Chapter 16.--Of Equitable Rule.

And therefore, although our righteous fathers 1 had slaves, and administered their domestic affairs so as to distinguish between the condition of slaves and the heirship of sons in regard to the blessings of this life, yet in regard to the worship of God, in whom we hope for eternal blessings, they took an equally loving oversight of all the members of their household. And this is so much in accordance with the natural order, that the head of the household was called paterfamilias; and this name has been so generally accepted, that even those whose rule is unrighteous are glad to apply it to themselves.
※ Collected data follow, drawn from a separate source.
Simulation summary

Ba4P2S [I41/amd], neutral Ba vacancy, 28-atom cell
functional: r2SCAN+D3(BJ)
total spin magnetic moment of the cell: 2 μB

magnesium lanthanum oxide MgLa<sub>2</sub>O<sub>4</sub> [Cmce, no. 64], (110) surface plane, slab thickness = 7.5 Å
functional: DFT-r2SCAN
EA: 1.20 eV

ordered In<sub>0.8</sub>Al<sub>0.2</sub>Sb(100) surface [I-4m2, no. 119], slab thickness = 4.6 Å
functional: DFT-HSE06
EA: 3.60 eV

YTi2Co3 [P4/mmm], Sc substituting for Ti, 1 in 8
functional: DFT-PBEsol
remark: doubtful: the cells may be in different spin or electronic states, so their differences needn't come from the stated change
substitution energy E<sub>sub</sub>: 0.38 eV

intermetallic NiFe [P4/nmm, no. 129]
functional: EAM (force field)
remark: doubtful: it relaxed to a cell whose proportions differ from the given one's by over 8%
volume per atom: 10.7 Å³ per atom
experiment: NiFe (P4/mmm): volume = 11.49 Å³/atom (diffraction)

strontium copper bismuth selenide SrCuBiSe<sub>3</sub> [P-1, no. 2], neutral selenium vacancy (5-fold site), vs. pure elements, 36 atoms/cell
functional: DFT-r2SCAN
defect formation enthalpy ΔH<sub>f</sub>: 2.35 eV

Fe6CoPt2Ni [P4mm], (110) surface, 5.8 Å film
functional: DFT-PBEsol
γ<sub>surf</sub>: 2.57 J m-2

AgNCO [R-3, no. 148]
functional: DFT-HSE06
theoretical widest DOS gap near the Fermi level E<sub>F</sub>: 4.231 eV
theoretical HOMO-LUMO energy gap ΔE<sub>HL</sub>: 4.231 eV

ordered Al<sub>0.5</sub>Ga<sub>0.5</sub>Te [Cm, no. 8]
functional: DFT (LDA)
m<sub>h</sub>* (harmonic average over directions): 0.221 m_0
energy of mixing ΔE<sub>mix</sub> (reference states: GaTe and AlTe, both in space group R-3m): -15.52 meV per atom

ordered Ga<sub>0.4</sub>Al<sub>0.6</sub>N(001) surface [I4/mmm, no. 139], slab thickness = 10.3 Å
functional: DFT-HSE06
theoretical bandgap energy: 3.84 eV
experiment: Ga0.4Al0.6N (alloy, wurtzite, P63mc): band gap = 4.72 eV (film, 295 K, optical transmission)

Sc6InGa [P4/mmm], neutral Ga vacancy, 32-atom cell, from the pure elements
functional: DFT-HSE06
remark: doubtful: it includes the strain energy of another functional's geometry
defect formation enthalpy ΔH<sub>f</sub>: 3.81 eV

PbVAsO6 [P312], (11-20) surface, 7.5 Å film
functional: HISS+SOC
IP: 8.26 eV

InSbTe<sub>3</sub> [P2/m, no. 10], freestanding sheet, 2 ML
functional: rev-vdW-DF2
remark: doubtful: the k-mesh, or the interpolation on it, may be too coarse
density of states within about 0.2 eV of the Fermi energy: 0.358 states/eV per atom

intermetallic UPtGa [P-62m, no. 189], silicon at the gallium position, with 16.7% silicon
functional: SCAN+rVV10
density of states within about 0.4 eV of the Fermi energy: 1.676 states/eV per atom
spin polarization near the Fermi level: 75.04 %
total spin magnetic moment of the cell: 13.3 μB
largest local spin magnetic moment μ<sub>spin</sub>: 2.142 μB

nickel aluminum oxide NiAl<sub>2</sub>O<sub>4</sub> [I4<sub>1</sub>/amd, no. 141], tantalum at the nickel position, 1 in every 4 substituted
functional: DFT-PBEsol
lattice parameter c: 8.167 angstrom
average bond length at the dopant site (4 nearest neighbors): 1.948 angstrom
relative change in volume per atom: 2.913 %

sodium oxide NaO [Immm, no. 71], (010) surface plane, slab thickness = 14.5 Å
functional: DFT (LDA)
IP: 4.00 eV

But those who are true fathers of their households desire and endeavor that all the members of their household, equally with their own children, should worship and win God, and should come to that heavenly home in which the duty of ruling men is no longer necessary, because the duty of caring for their everlasting happiness has also ceased; but, until they reach that home, masters ought to feel their position of authority a greater burden than servants their service. And if any member of the family interrupts the domestic peace by disobedience, he is corrected either by word or blow, or some kind of just and legitimate punishment, such as society permits, that he may himself be the better for it, and be readjusted to the family harmony from which he had dislocated himself. For as it is not benevolent to give a man help at the expense of some greater benefit he might receive, so it is not innocent to spare a man at the risk of his falling into graver sin. To be innocent, we must not only do harm to no man, but also restrain him from sin or punish his sin, so that either the man himself who is punished may profit by his experience, or others be warned by his example. Since, then, the house ought to be the beginning or element of the city, and every beginning bears reference to some end of its own kind, and every element to the integrity of the whole of which it is an element, it follows plainly enough that domestic peace has a relation to civic peace,--in other words, that the well-ordered concord of domestic obedience and domestic rule has a relation to the well-ordered concord of civic obedience and civic rule. And therefore it follows, further, that the father of the family ought to frame his domestic rule in accordance with the law of the city, so that the household may be in harmony with the civic order.